→ WHAT THE TASK ASKS
Extract each line from the entries below that has the string "dimensions" in it.

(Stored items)

____________________

Relaxed structures: Ru2CoNiAl4

Biaxial strain was applied to Ru2CoNiAl4 in the (001) plane. Positive strain is tensile. Indices refer to the conventional cell of the ordered crystal (Cmmm). On the tetragonal axes of the simpler crystal in which Co and Ni aren't told apart, (001) is of the type {100}. The atoms and the rest of the lattice relaxed, so that the only stress is the imposed one.

Ru2CoNiAl4 (Cmmm), -1% biaxial strain in the (001) plane, relaxed in r2SCAN (VASP):
{"group": "Cmmm", "cell": {"a": 5.838, "b": 11.368, "c": 2.971}, "sites": [["Al", "8p", 0.2451, 0.3764, 0], ["Co", "2c", 0, 0.5, 0.5], ["Ni", "2d", 0, 0, 0.5], ["Ru", "4j", 0, 0.2468, 0.5]]}

Ru2CoNiAl4 (Cmmm), -1% biaxial strain in the (001) plane, relaxed in PBEsol (VASP):
{"group": "Cmmm", "cell": {"a": 5.828, "b": 11.368, "c": 2.965}, "sites": [["Al", "8p", 0.245, 0.377, 0], ["Co", "2c", 0, 0.5, 0.5], ["Ni", "2d", 0, 0, 0.5], ["Ru", "4j", 0, 0.2468, 0.5]]}

Ru2CoNiAl4 (Cmmm), -2% biaxial strain in the (001) plane, relaxed in r2SCAN (VASP):
{"group": "Cmmm", "cell": {"a": 5.779, "b": 11.253, "c": 2.998}, "sites": [["Al", "8p", 0.2452, 0.3764, 0], ["Co", "2c", 0, 0.5, 0.5], ["Ni", "2d", 0, 0, 0.5], ["Ru", "4j", 0, 0.2468, 0.5]]}

Ru2CoNiAl4 (Cmmm), -2% biaxial strain in the (001) plane, relaxed in PBEsol (VASP):
{"group": "Cmmm", "cell": {"a": 5.769, "b": 11.253, "c": 2.994}, "sites": [["Al", "8p", 0.2451, 0.377, 0], ["Co", "2c", 0, 0.5, 0.5], ["Ni", "2d", 0, 0, 0.5], ["Ru", "4j", 0, 0.2467, 0.5]]}

Ru2CoNiAl4 (Cmmm), -3% biaxial strain in the (001) plane, relaxed in r2SCAN (VASP):
{"group": "Cmmm", "cell": {"a": 5.72, "b": 11.138, "c": 3.028}, "sites": [["Al", "8p", 0.2451, 0.3765, 0], ["Co", "2c", 0, 0.5, 0.5], ["Ni", "2d", 0, 0, 0.5], ["Ru", "4j", 0, 0.2466, 0.5]]}

Ru2CoNiAl4 (Cmmm), -3% biaxial strain in the (001) plane, relaxed in PBEsol (VASP):
{"group": "Cmmm", "cell": {"a": 5.71, "b": 11.139, "c": 3.028}, "sites": [["Al", "8p", 0.245, 0.3771, 0], ["Co", "2c", 0, 0.5, 0.5], ["Ni", "2d", 0, 0, 0.5], ["Ru", "4j", 0, 0.2466, 0.5]]}

Ru2CoNiAl4 (Cmmm), -3% biaxial strain in the (001) plane, other dimensions held, relaxed in r2SCAN (VASP):
{"group": "Cmmm", "cell": {"a": 5.72, "b": 11.138, "c": 2.945}, "sites": [["Al", "8p", 0.2455, 0.3773, 0], ["Co", "2c", 0, 0.5, 0.5], ["Ni", "2d", 0, 0, 0.5], ["Ru", "4j", 0, 0.247, 0.5]]}

Ru2CoNiAl4 (Cmmm), -3% biaxial strain in the (001) plane, other dimensions held, relaxed in PBEsol (VASP):
{"group": "Cmmm", "cell": {"a": 5.71, "b": 11.139, "c": 2.938}, "sites": [["Al", "8p", 0.2454, 0.3778, 0], ["Co", "2c", 0, 0.5, 0.5], ["Ni", "2d", 0, 0, 0.5], ["Ru", "4j", 0, 0.2469, 0.5]]}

____________________

→ PROBLEM SOLUTION
Ru2CoNiAl4 (Cmmm), -3% biaxial strain in the (001) plane, other dimensions held, relaxed in r2SCAN (VASP):
Ru2CoNiAl4 (Cmmm), -3% biaxial strain in the (001) plane, other dimensions held, relaxed in PBEsol (VASP):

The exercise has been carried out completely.